Her face like a rain-beaten stone on the day she rolled off
With the dark hearse, and enough flowers for an alderman,
And so she was, in her way. Aunt Tilly.

Sighs, sighs, who says they have sequence?
Between the spirit and the flesh, -- what war?
She never knew;
For she asked no quarter, and gave none,
Who sat with the dead when the relatives left,
Who fed and tended the infirm, the mad, the epileptic,
And, with a harsh rasp of a laugh at herself,
Faced up to the worst.

I recall how she harried the children away all the late summer
From the one beautiful thing in her yard, the peachtree;
How she kept the wizened, the fallen, the misshapen for herself,
And picked and pickled the best, to be left on rickety doorsteps.

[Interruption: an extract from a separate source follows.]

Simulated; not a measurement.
{"formula": "MgF2", "space_group": "P4_2/mnm", "property": "lattice thermal conductivity", "of": {"temperature_K": 600}, "method": {"name": "the phonons' Boltzmann equation with three-phonon, four-phonon and isotope scattering, and wave-like tunnelling between branches, on forces from r²SCAN", "program": "The DFT code, phono3py 4.13 and FourPhonon 1.3, with our own scripts for the force constants", "known_error": "In our test of r²SCAN near 300 K on 44 crystals that are bonded in three dimensions, it lay typically 13% above single crystals' measured values and 50% above polycrystals', and one in ten was off by a factor of 2."}, "notes": ["The conductivity is a mean over directions, for the perfect lattice as it is at 0 K, whether or not that survives to this temperature.", "The force constants were fitted to the forces in 108 randomly displaced supercells, with Born charges found by perturbation theory with r²SCAN.", "The strongest bonds set the cubic forces' share, which says little of a loosely held atom.", "The carriers' medians are weighted by the heat that each mode carries, and that of the free path needn't be the product of the other two. These medians follow whichever modes still carry the heat, so more scattering can raise them.", "Branches are counted from the lowest at each wavevector.", "The phonons' mesh has 2,057 wavevectors, and a listed mode's share of the heat is that of all its equivalent wavevectors together. The modes nearest Γ also stand for the longer waves that the mesh misses, so their shares, and those of the lowest frequencies, depend on the mesh. The four-phonon rates are sampled at random, so the lifetime and share of a mode that is scattered mostly that way can be far off.", "Tunnelling between branches is in the conductivity, and is left out of the shares of the heat and of the medians. Tunnelling isn't calculated again for any figure in grains, with one isotope or without four-phonon scattering.", "The grains' walls are taken to scatter every phonon.", "Wavevectors q are in the reciprocal axes of the conventional cell.", "The remaining notes are on the crystal's structure and ground state.", "The gap of a halide in r²SCAN is typically 25 to 35% too narrow, by our tests."], "structure": {"cell": {"a": 4.622, "c": 3.046}, "sites": [["Mg", "2a", 0, 0, 0], ["F", "4f", 0.303, 0.303, 0]], "relaxed_in": "r²SCAN", "starting_structure": "a calculated one from the Materials Project"}, "values": {"conductivity_W_per_m_K": 10, "conductivity_by_axis_W_per_m_K": {"a": 8.4, "b": 8.4, "c": 13}, "isotopically_pure_conductivity_W_per_m_K": 10, "conductivity_in_100_nm_grains_W_per_m_K": 8.9, "lattice_thermal_diffusivity_mm2_per_s": 2.8, "isochoric_heat_capacity_MJ_per_m3_K": 3.6, "heat_carriers": {"median_free_path_nm": 5.9, "median_speed_km_per_s": 3.9, "median_lifetime_ps": 1.6, "percent_of_heat_capacity_that_carries_half_the_heat": 6.4}, "frequency_below_which_heat_is_carried_cm-1": {"50%": 162, "90%": 342}, "percent_of_heat_by_frequency_cm-1": {"0 to 50": 9, "50 to 100": 17, "100 to 150": 19, "150 to 200": 16, "200 to 250": 14, "250 to 300": 10, "300 to 350": 5, "350 to 400": 4, "over 400": 5}, "percent_of_heat_by_branch": {"1": 23, "2": 15, "3": 11, "4": 12, "5": 7, "6": 5, "7 to 18": 27}, "modes_that_carry_the_most_heat": [{"branch": 3, "at": "q = (1/11, 0, 1/17)", "equivalent_wavevectors": 8, "frequency_cm-1": 69, "speed_km_per_s": 7.5, "lifetime_ps": 7.0, "percent_of_heat": 1.6}, {"branch": 3, "at": "q = (1/11, 0, 0)", "equivalent_wavevectors": 4, "frequency_cm-1": 44, "speed_km_per_s": 6.6, "lifetime_ps": 14, "percent_of_heat": 1.4}, {"branch": 1, "at": "q = (1/11, 0, 0)", "equivalent_wavevectors": 4, "frequency_cm-1": 28, "speed_km_per_s": 4.2, "lifetime_ps": 33, "percent_of_heat": 1.4}, {"branch": 1, "at": "q = (1/11, 0, 1/17)", "equivalent_wavevectors": 8, "frequency_cm-1": 37, "speed_km_per_s": 4.0, "lifetime_ps": 15, "percent_of_heat": 1.0}, {"branch": 3, "at": "q = (0, 0, 1/17)", "equivalent_wavevectors": 2, "frequency_cm-1": 52, "speed_km_per_s": 8.0, "lifetime_ps": 13, "percent_of_heat": 1.0}, {"branch": 1, "at": "q = (1/11, 1/11, 0)", "equivalent_wavevectors": 4, "frequency_cm-1": 25, "speed_km_per_s": 2.8, "lifetime_ps": 59, "percent_of_heat": 1.0}, {"branch": 1, "at": "q = (1/11, 1/11, 1/17)", "equivalent_wavevectors": 8, "frequency_cm-1": 37, "speed_km_per_s": 3.6, "lifetime_ps": 17, "percent_of_heat": 0.9}, {"branch": 1, "at": "q = (2/11, 1/11, 1/17)", "equivalent_wavevectors": 16, "frequency_cm-1": 57, "speed_km_per_s": 4.4, "lifetime_ps": 7.0, "percent_of_heat": 0.9}], "heat_capacity_weighted_anharmonic_linewidth_percent_of_frequency": 3.0, "cubic_forces_at_classical_thermal_displacements_percent_of_harmonic": 25, "four_phonon_percent_of_heat_carrying_phonons_scattering": 16, "tunnelling_percent_of_conductivity": 6}, "ground_state": {"method": "r²SCAN", "program": "dft", "energy_above_hull_meV_per_atom": 0, "magnetic_order": "none"}, "notes_on_the_results": {"notes": ["The conductivity would be 20% higher without four-phonon scattering, and 2% lower in the relaxation-time approximation.", "Our own correction for the longest sound waves, which phono3py's mesh samples poorly, gives 5% of the conductivity.", "A separate calculation of its harmonic spectrum, by frozen waves, found no imaginary mode at its own wavevectors.", "The remaining notes are on the crystal's structure and ground state.", "The crystal's relaxation began in space group Pnnm with 6 atoms in the primitive cell, and ended within 0.03 Å of the higher symmetry of space group P4_2/mnm."]}, "run_times": {"this_property": ["Drawing of randomly displaced supercells: 1 s on 4 vCPUs (AMD EPYC).", "r²SCAN single point, 112 runs: from 4 s (18 atoms, 12 k-points) to 17 s (30 atoms, 3×3×3 k-mesh) on 4 vCPUs (AMD EPYC), summing to 15 min.", "r²SCAN DFPT permittivity and Born charges with their ground state (6 atoms, 128 k-points, 128-point k-mesh for the density and further k-points of its own for the field's response): 8 s on 4 vCPUs (AMD EPYC).", "phono3py and FourPhonon, phonon Boltzmann transport with three-phonon scattering and randomly sampled four-phonon processes, after a fit of force constants to given forces (6 atoms, 2,057 three-phonon q-points): 4.0 min on 16 vCPUs (Intel Xeon).", "Together these used 2.1 vCPU-hours."]}}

And yet she died in agony,
Her tongue, at the last, thick, black as an ox's.

Terror of cops, bill collectors, betrayers of the poor, --
I see you in some celestial supermarket,
Moving serenely among the leeks and cabbages,
Probing the squash,
Bearing down, with two steady eyes,
On the quaking butcher.


I wonder if everyone knows an Aunt Tilly; tart-tongued and not suffering fools, putting up with no nonsense, and getting things done. The Aunt Tilly's and Miss Pross' (from A Tale of Two Cities of the world ...rock.
Poetry Friday is at Picture Book of the Day, Anastasia Suen's blog.

11 comments:

jama said...

Thanks for this, T. I'd never seen it, being more familiar with his greenhouse poems. What beautifully strange images. Tilly's got me quaking . . .

Linda said...

Love this poem. Thanks for sharing.

a. fortis said...

"Between the spirit and the flesh, -- what war?"

That line really gets to me. It's Eliot-like, in a way.

Kelly Fineman said...

"There is no accounting for who we are and where we come from to what we can produce."

You said it. Love this poem. And I agree with Sarah that the line about the spirit & the flesh tastes of Eliot.

slayground said...

The description of Mr. Roethke makes me wonder how we'd get along if he were my neighbor. I'd probably think he was a strangely troubled man, as you said, and he'd think I was a strange little girl who always avoided him.

Lorie Ann Grover said...

What an amazing post! Thank you so much.

And I'm so sorry we don't seem to be able to email! How bizarre. And I'm so sorry to hear your "no." But I understand completely. Very best in your work and deadlines!

Liz in Ink said...

Sighs, sighs, who says they have sequence?
Mercy that's pretty.
Inveterate pawing aside.

Mary Lee said...

She gave away her best peaches, "And yet she died in agony."

I was going to write, "Life just isn't fair," but I guess the bigger thought is that no matter how fair we try to make life, death will have its own way, fair or not.

Hmm...going off to thing more deep thoughts...

Sara said...

I was going to say this poem was unflattering to poor Aunt Tilly, but honestly, I think she would have loved it. She seems to be able to take the rough stuff head on. Not me. I'd be jumping behind a door whenever I saw her or Mr. Roethe coming.

Elizabeth said...

I found this poem very moving.
He looks at Aunt Tilly and sees her plain.
I always liked Brenda Uland of "If you want to write" fame who knew Roethe.

Jules at 7-Imp said...

"And, with a harsh rasp of a laugh at herself,/Faced up to the worst."

Does it get any better than that line?